And as we drove through this land, castles would appear.  On a rocky outcrop.  In the middle of an island in the middle of a loch.  At the foot of a mountain.  Some would be just a pile of rocks, the familiar brown tourist road-sign indicating to what it once was.  Others would be in a very dilapidated state, but still distinguishable as a castle in a previous life.  Then there were the castles that stand today, just as they did in the 13th, 14th, and 15th century. Stirling Castle, Urquhart Castle, Eilean Donan Castle to name a few.  All just wonderful.  To be able to wander through their private chambers, their great halls.  Their inner and outer closes. Let my imagination take me to wherever it wanted.  Creating the people, the smells, the sights, the noises.  Imagining the village of people required to keep such a place running. 

Eilean Donan Castle
Strome Castle, Loch Carron
Ardvreck Castle, Loch Assynt











We are home, recovering from jetlag.  Normal life resumes.  But my subconscious is still working hard.  Processing the images. The creative brain assembling fragments, scraps of story building blocks.  I dream of castles, abbeys, palaces.   Wild forests and silent bens.  Lochs shimmering below silver mists.

For now, I am content with my memories, my photos, my diary entries.  And on some tomorrow, I will have written a manuscript, a novel, and our wonderful trip to Scotland this April would have been the first gem, the foundation for it all.

And I can’t wait to go back. To be inspired.  And to aspire yet again to be an author, of historical fiction, set in this bonny wee country called Scotland.

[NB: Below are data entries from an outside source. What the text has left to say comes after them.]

Computed values

* TlFeMo2O8 (P-3m1): r2SCAN+U (remark: the magnetic order is undecided) magnetization M 0.00 μ_B/atom
* L12 TiNi3: BEEF-vdW mean atomic volume 11.9 Å^3/atom; vs lab value: TiNi3 (P63/mmc): volume 11.67 Å³/atom (diffraction)
* K3In2Br5 (I4/mmm, no. 139): HSE06 calculated lowest direct bandgap 2.27 eV
* GdPt2Ga2 (P4/nmm, no. 129): r²SCAN largest atom-resolved magnetic moment 7.11 μB, saturation magnetisation μ_0M_s 0.00 T, magnitude of the spin polarization at the Fermi level 0.0 %, energetic preference for ferromagnetism over the lowest-lying alternative ordering -7 meV per magnetic atom
* CaCo5 (P6/mmm, no. 191): GGA-PBE largest atom-resolved magnetic moment 1.74 μB, saturation magnetisation μ_0M_s 1.10 T, magnitude of the spin polarization at the Fermi level 82 %, energetic preference for ferromagnetism over the lowest-lying alternative ordering 87 meV per magnetic atom
* NaOH (P63/m, no. 176): GGA-PBE mean atomic volume 14.9 Å^3/atom; vs lab value: NaOH (P21/m): volume 10.98 Å³/atom (diffraction)
* TlAgAsTe2 (P21/c): r2SCAN+rVV10 magnetization M 0.00 μ_B/atom
* VOF (P21/c, no. 14): r²SCAN magnetization M 0.00 μ_B/atom
* MnCr2O5 (C2/c, no. 15): r2SCAN+U density 5.07 g/cc, E_hull (compound itself excluded from the hull) 35 meV per atom
* LaCuOTe (P4/nmm, no. 129): r²SCAN mean atomic volume 20.5 Å^3/atom
* U2Fe2Sn (P4/mbm): r²SCAN heat of formation -0.01 eV atom⁻¹
* LiGdGa (P-62m, no. 189): r²SCAN bulk modulus 49 GPa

| Formula | Case | Theory | Electron affinity [eV] |
|---|---|---|---|
| WS2 | sheet | HSE | 4.0 |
DFT results

Q: What does r²SCAN+rVV10, averaged at 300 K give for SnP2S6 in R3, rhombohedral?
A: The average effective mass of holes is 1.169 m0.

Task: estimate the evGW0 from PBE result for potassium azide in C2/m, monoclinic.
Answer: Eg^dir (evGW₀) 8.06 eV

Task: estimate the an independent-particle absorption spectrum (r²SCAN, shifted to G0W0's gap) result for Mo2Sb3O9(BO3) in P1, triclinic (gap: G0W0, wavelength: 589, thickness: 500).
Answer: computed energy of the absorption threshold above the fundamental gap 0.16 eV, n(589 nm) 2.11 and Δn(589 nm) 0.124

Task: estimate the rev-vdW-DF2 result for Cs2Au2Cl5 in P-1.
Answer: volume per atom 32 Å3/atom

Task: estimate the r²SCAN+rVV10 result for Ti3AuO in Pm-3m, cubic.
Answer: EFG asymmetry parameter η at Ti 0.00 and quadrupolar coupling constant CQ for ⁴⁹Ti 6.60 MHz

Task: estimate the HSE result for K2AgSbS3 in Cm, monoclinic.
Answer: volume per atom 30 Å3/atom

Q: What does r²SCAN+rVV10 give for vacancy-ordered double perovskite rubidium hexabromoplatinate in Fm-3m, cubic?
A: The volume per atom is 31 Å3/atom.

Q: What does GGA-PBE give for Sn3RuMoO4 in R3m, rhombohedral?
A: The volume per atom is 17 Å3/atom.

What I’m reading:  Katherine, by Anya Seton
What I’m listening to:  The Rehearsal, by Eleanor Catton




Comments

  1. Wow! I can literaly see the cogs in your brain turning from here! Such vivid descriptions of the beautiful Scotland that I feel the urge to go myself and travel the same road just to feel the same inspiration that you felt on your journey.

    But I think I'll wait till I have in my hand the historical fiction novel written from the gem that was gathered on your journey to take with me on mine.